This week, I completed my second assignment for my academic credit internship. ILR’s credit internship program requires that its student completes one large paper assignment, graded by a faculty adviser, to determine the student’s grade for 4 of his or her earned credits. In my case, my faculty adviser and I created a schedule to help keep me on track with finishing a thesis assignment by December. My first assignment was to call her in early October, when I had worked at the EEOC for several weeks, and to propose a thesis topic. My second assignment was compose a project proposal–a document about 3-4 pages long which outlined my thesis topic, my primary and secondary sources, and the implication of my research. The final assignment will be the final thesis paper, due in December.
The first assignment was easy enough to complete. I am lucky enough to have a faculty adviser who I really enjoy talking to, so it was nice to catch up with her over phone on her research and share my experiences at the EEOC. I threw around a few ideas for a thesis topic and, with her recommendation, I finalized my focus.

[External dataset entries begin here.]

Calculated properties

Q: What does r2SCAN+rVV10 give for ThK$_{2}$Br$_{4}$Cl$_{2}$ [C2/m]?
A: The mean Bader charge (K) is 0.88 e, the mean Bader charge (Th) is 2.49 e, the mean Bader charge (Br) is -0.70 e and the mean Bader charge (Cl) is -0.73 e.

Q: What does r2SCAN give for Al$_{2}$Ni$_{9}$Zr [P4/mmm]?
A: The mean Bader charge (Zr) is 1.56 e, the mean Bader charge (Ni) is -0.62 e and the mean Bader charge (Al) is 2.00 e.

Task: estimate the r2SCAN+rVV10 result for Cu$_{2}$AgRbCl$_{4}$ [I222].
Answer: mean Bader charge (Rb) 0.86 e, mean Bader charge (Ag) 0.58 e, mean Bader charge (Cu) 0.55 e and mean Bader charge (Cl) -0.64 e

Q: What does r2SCAN+rVV10 give for Cd$_{2}$Ba$_{3}$As$_{4}$ [C2/m]?
A: The mean Bader charge (Ba) is 1.32 e, the mean Bader charge (Cd) is 0.34 e and the mean Bader charge (As) is -1.16 e.

Task: estimate the r2SCAN result for Pt$_{5}$Sr$_{2}$Si$_{3}$ [Ibam].
Answer: mean Bader charge (Sr) 1.44 e, mean Bader charge (Pt) -1.28 e and mean Bader charge (Si) 1.17 e

Q: What does r2SCAN give for TiSr$_{2}$S$_{8}$O$_{28}$ [P2$_{1}$/c]?
A: The mean Bader charge (Sr) is 1.78 e, the mean Bader charge (Ti) is 2.43 e, the mean Bader charge (S) is 4.00 e and the mean Bader charge (O) is -1.36 e.

Task: estimate the r2SCAN result for BiInZr$_{4}$N$_{2}$ [P$\bar{6}$m2].
Answer: mean Bader charge (Zr) 1.50 e, mean Bader charge (In) -1.00 e, mean Bader charge (Bi) -0.99 e and mean Bader charge (N) -2.00 e

Task: estimate the r2SCAN result for ZrTi4N6 [Cmcm].
Answer: mean Bader charge (Zr) 2.32 e, mean Bader charge (Ti) 1.97 e and mean Bader charge (N) -1.70 e

Task: estimate the r2SCAN result for Pd$_{5}$HfSc$_{4}$ [P4/mmm].
Answer: mean Bader charge (Sc) 1.60 e, mean Bader charge (Hf) 1.67 e and mean Bader charge (Pd) -1.61 e

Task: estimate the r2SCAN+U result for TiMnO$_{4}$ [Cccm].
Answer: mean Bader charge (Mn) 1.97 e, mean Bader charge (Ti) 2.42 e and mean Bader charge (O) -1.10 e

Task: estimate the r2SCAN result for Zn$_{2}$Ag$_{6}$Sr [P4/mmm].
Answer: mean Bader charge (Sr) 1.38 e, mean Bader charge (Ag) -0.17 e and mean Bader charge (Zn) -0.19 e

Q: What does r2SCAN give for In$_{4}$AuAg$_{3}$Ba$_{2}$ [P$\bar{4}$m2]?
A: The mean Bader charge (Ba) is 1.30 e, the mean Bader charge (Ag) is -0.63 e, the mean Bader charge (Au) is -0.98 e and the mean Bader charge (In) is 0.06 e.

Task: estimate the r2SCAN+rVV10 result for C$_{12}$H$_{16}$N$_{4}$NiO$_{4}$S [C2/c].
Answer: mean Bader charge (N) -1.20 e, mean Bader charge (H) 0.25 e, mean Bader charge (Ni) 1.24 e, mean Bader charge (C) 0.10 e, mean Bader charge (O) -1.42 e and mean Bader charge (S) 4.06 e

Q: What does r2SCAN give for Zr2Ru5ZnB2 [P4/mbm]?
A: The mean Bader charge (Zr) is 1.70 e, the mean Bader charge (Ru) is -0.56 e, the mean Bader charge (Zn) is 0.12 e and the mean Bader charge (B) is -0.36 e.

Q: What does r2SCAN+rVV10 give for Bi$_{4}$In$_{6}$Ba [P$\bar{6}$m2]?
A: The mean Bader charge (Ba) is 1.29 e, the mean Bader charge (In) is 0.17 e and the mean Bader charge (Bi) is -0.57 e.

Task: estimate the r2SCAN result for Ti$_{4}$AuC$_{2}$Bi [P$\bar{6}$m2].
Answer: mean Bader charge (Ti) 1.54 e, mean Bader charge (Au) -1.15 e, mean Bader charge (C) -2.11 e and mean Bader charge (Bi) -0.78 e

Task: estimate the r2SCAN result for TlRuAcH$_{6}$ [P3m1].
Answer: mean Bader charge (Ac) 2.03 e, mean Bader charge (Ru) 0.20 e, mean Bader charge (Tl) 0.39 e and mean Bader charge (H) -0.44 e

Q: What does r2SCAN+rVV10 give for Y$_{2}$As [Pnma]?
A: The mean Bader charge (Y) is 1.06 e and the mean Bader charge (As) is -2.12 e.

Q: What does r2SCAN+U give for Ni$_{3}$Cs$_{2}$F$_{8}$ [C2/m]?
A: The mean Bader charge (Cs) is 0.93 e, the mean Bader charge (Ni) is 1.48 e and the mean Bader charge (F) is -0.79 e.

Task: estimate the r2SCAN result for Ag$_{3}$Sr$_{6}$Ge$_{5}$ [Cm].
Answer: mean Bader charge (Sr) 1.34 e, mean Bader charge (Ag) -0.61 e and mean Bader charge (Ge) -1.24 e

Q: What does r2SCAN give for Al$_{2}$Ir$_{2}$Sr [P4/nmm]?
A: The mean Bader charge (Sr) is 1.40 e, the mean Bader charge (Ir) is -2.60 e and the mean Bader charge (Al) is 1.90 e.

Q: What does r2SCAN give for Sc7Ru2Se2 [Imm2]?
A: The mean Bader charge (Sc) is 1.35 e, the mean Bader charge (Ru) is -3.08 e and the mean Bader charge (Se) is -1.63 e.

Q: What does r2SCAN+U give for LiFe4CrO8 [C2/m]?
A: The mean Bader charge (Li) is 0.90 e, the mean Bader charge (Fe) is 1.87 e, the mean Bader charge (Cr) is 1.88 e and the mean Bader charge (O) is -1.28 e.

Task: estimate the r2SCAN+rVV10 result for TlBrF [Pm].
Answer: mean Bader charge (Tl) 1.16 e, mean Bader charge (Br) -0.43 e and mean Bader charge (F) -0.73 e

The next step, however, was much more difficult. Composing a project proposal isn’t a very difficult assignment. I’ve written similar papers for classes in previous semesters within a few hours. Unfortunately, I struggled this time around to finish the paper and submit it on time to my professor, even though I technically had a week to complete it. What went wrong?
There just wasn’t time.
It seems counter-intuitive given that I had a week to finish the assignment but, in actuality, I did have significantly less time to finish my project than I would have otherwise had if I was still on campus. At Cornell, I had a much different schedule than I do now. Academics were the priority and other time-consuming activities, like work and extracurricular activities, were squeezed into whatever remaining time was left after my homework was finished. Now, it’s the opposite: I have to negotiate time for my academics because the fixed element of my schedule is working, not homework.

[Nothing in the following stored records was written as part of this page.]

First-principles data

When MgCu2-type ZrFe₂ is calculated with SevenNet-0 (machine-learned potential), the V/N is 15 Å3/atom. When it is measured, the volume is 14.83 Å³/atom (diffraction).
We ran hybrid DFT (HSE06) on CaAc₂O₄ (space group No. 139) and found that its calculated direct gap Eg,dir is 4.065 eV.
When hexagonal tungstia (space group No. 191) ([11̄00]–[0001] shear strain: +3.38%) is calculated with SOGGA (remark: doubtful), the hole effective mass mh* harmonically averaged over directions is 1.849 mₑ.
We ran hybrid DFT (HSE06) on ordered Mg₀.₅Hg₀.₅S₀.₇₅Te₀.₂₅ (space group No. 160) and found that its calculated direct gap Eg,dir is 0.642 eV.
When Sn5S3Se6Te (space group P3m1) (on the lattice of Pt5S3Se6Te) is calculated with rev-vdW-DF2, the N(E) within ~0.4 eV of EF is 0.309 states/eV per atom.
When Mn₃Co₂PtIr₂ (space group No. 42) is calculated with hybrid DFT (HSE06) (remark: not the ground state), the calculated VBM–CBM gap is 0.0 eV.
We ran DFT (r2SCAN) on ZrTiGeSi3 (space group C2) (+2.4% uniaxial strain along [001]) and found that its lattice constant a is 5.016 Å, its cell length b is 8.565 Å, its c-axis length is 5.184 Å, its calculated density is 5.118 g cm⁻³, its average distance from each atom to its closest neighbor is 2.640 Å and its shortest center-to-vertex distance in the Ge coordination polyhedron is 2.610 Å.
We ran SevenNet-0 (machine-learned potential) on SnB2O3F2 (space group P31m) and found that its bulk modulus is 49 GPa.
We ran DFT-PBEsol on ordered Sc₄.₅Al₁.₅N (space group No. 164) (12 GPa) and found that its V/N is 16 Å3/atom.
We ran DFT (r2SCAN) on ordered W₀.₇₅Mo₀.₂₅O₃ (space group No. 25) (+0.5% isotropic strain within the (010) plane) (remark: doubtful) and found that its electron band mass is 0.27 mₑ.
When BiSb₃P₄S₄ (space group No. 1) is calculated with rVV10, the enthalpy of formation is -0.1 eV atom⁻¹.
We ran vdW-DF-cx on Cs₂CaPbBr₆ (space group No. 225) and found that its electron band mass is 0.44 mₑ.
When a sheet of FeCl2 (on the lattice of CuCl2) is calculated with DFT-PBEsol, the spin polarisation in the vicinity of the Fermi level is -100 % and the maximum spin magnetic moment on a single atom is 3.421 Bohr magnetons.
When Mg₆GeO₈ (space group No. 225) (under biaxial strain of +1.6% in the (001) plane, other dimensions fixed) is calculated with DFT (r2SCAN), the E(ε) − E(0) is 5.006 meV/atom and the ⟨σ∥⟩ (tension positive) is 5.384 GPa.
When ordered K₂Na₀.₂₅Li₀.₇₅Sb (space group No. 44) is calculated with DFT-PBEsol, the V/N is 34 Å3/atom.
When NbZrB₂ (space group No. 38) is calculated with OFR2, the V/N is 12 Å3/atom.
We ran PBEsol+DMFT on BaLaFeBiO₆ (space group No. 8) and found that its largest paramagnetic-state d-shell local moment at long times is 4.388 Bohr magnetons and its max. instantaneous d moment is 4.463 Bohr magnetons.
We ran MACE-MPA-0 (machine-learned potential) on tetragonal zircon bismuth vanadium tetraoxide (+0.8% isotropic strain within the (100) plane) and found that its V/N is 15 Å3/atom. In the lab, unstrained BiVO4 (I41/amd) shows a volume of 14.63 Å³/atom (diffraction).
When ordered RuAs₁.₅P₀.₅ (space group No. 6) is calculated with DFT-PBEsol, the E_onset (α = 10 μm⁻¹) is 1.241 eV, the 589 nm reflectivity is 47.13 %, the refractive index n (λ = 589 nm) is 4.979, the extinction coefficient k at 589 nm is 1.386, the refractive index n (λ = 193 nm) is 1.339 and the extinction coefficient k at 193 nm is 2.884.
We ran DFT-PBEsol on CsCl-type iron monosilicide (uniaxial [001] strain of -1.5%) and found that its V/N is 10 Å3/atom.
When PdCoNi₂Si₈ (space group No. 166) (6 GPa) is calculated with DFT (r2SCAN), the N(E) within ~0.4 eV of EF is 0.197 states/eV per atom.
We ran DFT (r2SCAN) on 2H-gold and found that its min. optical phonon freq. at Γ (imag. as negative) is 34.30 cm-1.
When Y₂MnZn₄Ga₃ (space group No. 115) is calculated with DFT (LDA), the calculated VBM–CBM gap is 0.0 eV.
When Mn₃Sn (space group No. 194) is calculated with hybrid DFT (HSE06), the N(E) within ~0.2 eV of EF is 0.409 states/eV per atom, the spin polarisation in the vicinity of the Fermi level is -29.18 % and the maximum spin magnetic moment on a single atom is 3.583 Bohr magnetons. In experiments on it, the ordered moment is 3 μB (for Mn, by neutron diffraction).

When I received similar assignments at Cornell, I would come home from class and work on them immediately. If finishing the assignment required more hours than expected and began to cut into work hours, then I would call out of work to finish the assignment. At best, I would bring my homework to work and attempt to finish it during slower moments within my shift. Now, I would never conceive of calling out of work with the EEOC to finish an academic project. Rather, I rush to finish assignments on my train rides to and from work and in the hour I have free at home before bed. This shift is significant, and I finally felt its consequences this week when working on my project proposal. It’s much harder to focus on academics when other time constraints like work are not flexible.

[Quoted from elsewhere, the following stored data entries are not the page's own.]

Simulation summary

- isolated neutral Mg–As diatomic system, pair energy minus the sum of the isolated-atom energies, lowest state found: scalar-relativistic CCSD(T) (remark: not checked against measurements) interatomic potential at 0.6 Å 471.3 eV, interatomic potential at 0.7 Å 276.9 eV, interatomic potential at 0.8 Å 164.4 eV, interatomic potential at 0.9 Å 101.6 eV, interatomic potential at 1 Å 65.69 eV, interatomic potential at 1.1 Å 44.26 eV
- H/Si(100)-(2×1) at one H per dimer atom, MoCl5 adsorbed on a full inhibitor layer of butylphosphonic acid (bound by BuPO3H2 + H* → PC4H10O3* + H2; 5.1 per nm²), less one molecule per cell,, 1.18 nm² surface unit cell: HSE06-D3(BJ)//r²SCAN+rVV10 (remark: not checked against measurements; its electronic state is in doubt) molecular adsorption energy (negative if bound) -0.66 eV
- pristine NiAl(110), Br atom (in Br3Si; bonded to Si; one of 2 alike) of reacted SiBr4 (split into Br3Si (on Al and Ni) and Br (on Al and Ni)), surface concentration Γ = 1.08 nm⁻²: PBEsol ΔSCF on r²SCAN+rVV10 geometries (remark: its lab check passed, but had no case like this; other products may be lower) Br 3d5/2 XPS peak position on a Fermi-referenced binding-energy scale calibrated with one measured line 69.25 eV
- bare Ru(0001), reaction AlCl3 → AlCl2* + Cl*, 1.01 nm² cell: r²SCAN+rVV10 Al–Cl separation at the saddle point for the bond that breaks 2.46 Å, lower bound on the imaginary frequency of the transition state 60 cm⁻¹, ZPE(TS) − ZPE(separated reactants) 0.00 eV
- gaseous HfS, name: hafnium monosulfide: binary-encounter-Bethe (BEB) theory on Hartree-Fock orbitals with an ωB97M-V threshold (remark: not checked against measurements; Hartree-Fock's electronic state may differ from DFT's) Maxwellian-averaged ionization rate coefficient at an electron temperature of 2 eV 1.2e-15 m³/s, Maxwellian-averaged ionization rate coefficient at an electron temperature of 3 eV 6.8e-15 m³/s, Maxwellian-averaged ionization rate coefficient at an electron temperature of 5 eV 3e-14 m³/s, Maxwellian-averaged ionization rate coefficient at an electron temperature of 10 eV 1.1e-13 m³/s
- gaseous InMe(NiPr2), name: (diisopropylamido)(methyl)indium: ωB97X-D3(BJ) zero-point vibrational energy 6.271 eV
- the gas-phase dissociation BF2Br → BF2 + Br: r²SCAN-D4//ωB97X-D3(BJ) (remark: not checked against measurements) D_0 4.33 eV
- isolated slab with 8 metal-atom layers built from bulk ferroelectric Pca21 Hf0.5Zr0.5O2 in the (011) orientation, polar axis c, Hf and Zr in alternate planes, at -3% biaxial strain, bare, faces named by its polarization as cut: r²SCAN+rVV10 (remark: not checked against measurements; the film left that phase as it relaxed, and what it became depends on the search; the k-mesh can miss a band edge) ionization energy (IE) of the surface toward which the polarization points 5.93 eV, ionisation potential at the negatively polarised face 5.93 eV, electron affinity of the positive polar surface 2.02 eV, E_vac − E_CBM at the negative polar face 2.02 eV, theoretical band gap E_g (counting any surface states) 3.91 eV
- reaction Al(N(CH3)2)3* → Al(N(CH3)2)2* + N(CH3)2* on Al-terminated Al3Ta(110): r²SCAN+rVV10//rev-vdW-DF2 (remark: the same calculation in rev-vdW-DF2 missed its lab check) reaction barrier measured from the adsorbed reactant 0.80 eV, TS energy vs. gas-phase reactant -2.37 eV
- amorphous-phase In2O3, O atom (bonded to 4 In; 3.79 Å from the defect) at an O vacancy (charge +2; the missing O was bonded to 3 In; nearest metals In at 2.5 Å, In at 2.7 Å, In at 2.8 Å, In at 2.9 Å and In at 3.6 Å): LAK on r²SCAN geometries (remark: such values missed their lab check; a learned potential made the glass) ¹⁷O QCC (C_Q) -2.31 MHz
- AgCl(N2) → Ag(N2) + Cl (gas phase): B2GP-PLYP-D3(BJ)//ωB97X-D3(BJ) (remark: not checked against measurements; a ligand is only loosely held, with no true bond) D_0 3.64 eV
- gas-phase reaction Ir(hfac)(CO)2 → Ir(CF3)(CO)2 + CF3C(O)CHCO, hfac: hexafluoroacetylacetonate: r²SCAN+rVV10//PBE0-D3(BJ) (remark: the same calculation in ωB97M-V missed its lab check on main-group barriers; the saddle lies below the separated products; a bond opens before this saddle, over an unknown barrier) activation enthalpy of an individual reaction step at 298 K 228.9 kJ mol⁻¹
- gas-phase reaction SiH2Br2 + NH3 → SiHBr2(NH2) + H2: PBE0-D3(BJ) (remark: not checked against measurements; the barrier from the reactants' complex may be much higher) one-step barrier height in enthalpy at 298 K with respect to the free reactants 128.6 kJ mol⁻¹, ΔS‡ (298 K, 1 bar), one step, relative to separated reactants -142 J/(mol K)
- Mn-doped monoclinic ZrO2 (P21/c) with Mn on 6.25% of cation sites and charge-compensating vacancies on 3.12% of O sites, no applied stress, one SQS realization with cell contents Zr30Mn2O62: HSE mean static relative permittivity at constant strain 19.0, minimum principal value of the static relative permittivity tensor at fixed strain 16.4, ε_2^S (static, ε_1^S ≤ ε_2^S ≤ ε_3^S, principal values) 19.8, greatest principal value of the static relative permittivity tensor at zero strain change 20.8
- OH-terminated amorphous HfO2 (6.7 OH nm⁻²), surface O atom (bonded to H and Hf, and to Sn of the adsorbate; donating an H bond to O; level with the adsorbate-free surface's top heavy atom) beside intact adsorbed Sn(NMe2)4, surface concentration Γ = 0.84 nm⁻²: PBEsol ΔSCF on r²SCAN+rVV10 geometries (remark: its lab check passed, but had no case like this; one small patch, and a learned potential made the glass; at best metastable, as a reacted form is lower; a bond of the surface opens) O 1s core-level binding energy (CLBE, from the surface's pre-adsorption vacuum level, aligned to one measured peak) 535.59 eV, O 1s core-level shift with respect to the substrate line 1.08 eV
- amorphous InGaZnO4 of low density (4.75 g/cm³), O atom (neighbours Zn at 1.98 Å (which has 4 O), In at 2.05 Å (5 O), In at 2.05 Å (2 O); 3.23 Å from the defect) at an O vacancy holding one H (charge 0; as H on metal; the missing O was bonded to 2 In and 1 Ga; nearest metals Ga at 1.8 Å, In at 2.0 Å, In at 3.0 Å, Zn at 3.1 Å and In at 3.8 Å): HSE06 on r²SCAN geometries (remark: not checked against measurements; a learned potential made the glass; this form is never the stable one in HSE06) A_iso(¹⁷O) -52.9 MHz, smallest-magnitude principal component of the oxygen-17 hyperfine interaction -31.8 MHz, principal ¹⁷O HFCC (middle in magnitude) -33.4 MHz, principal ¹⁷O HFCC (largest in magnitude) -93.6 MHz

At the EEOC, I know several employees who currently work full-time and also pursue undergraduate-level or graduate-level schooling at night. My mother did something similar as a young woman–balancing school, work, and taking care of a child for several years. While I always admired these individuals for maintaining this balance, I became aware this week that I barely understand the difficulty of what they have accomplished thus far. I tasted what it is like to have to study in an environment where your schedule is fixed and your daily needs force education onto the back-burner when allocating your time. It’s stressful and frustrating. To have finished so many years of my undergraduate education without experiencing those worries in a crippling extent, as so many others must do…surely I must be blessed.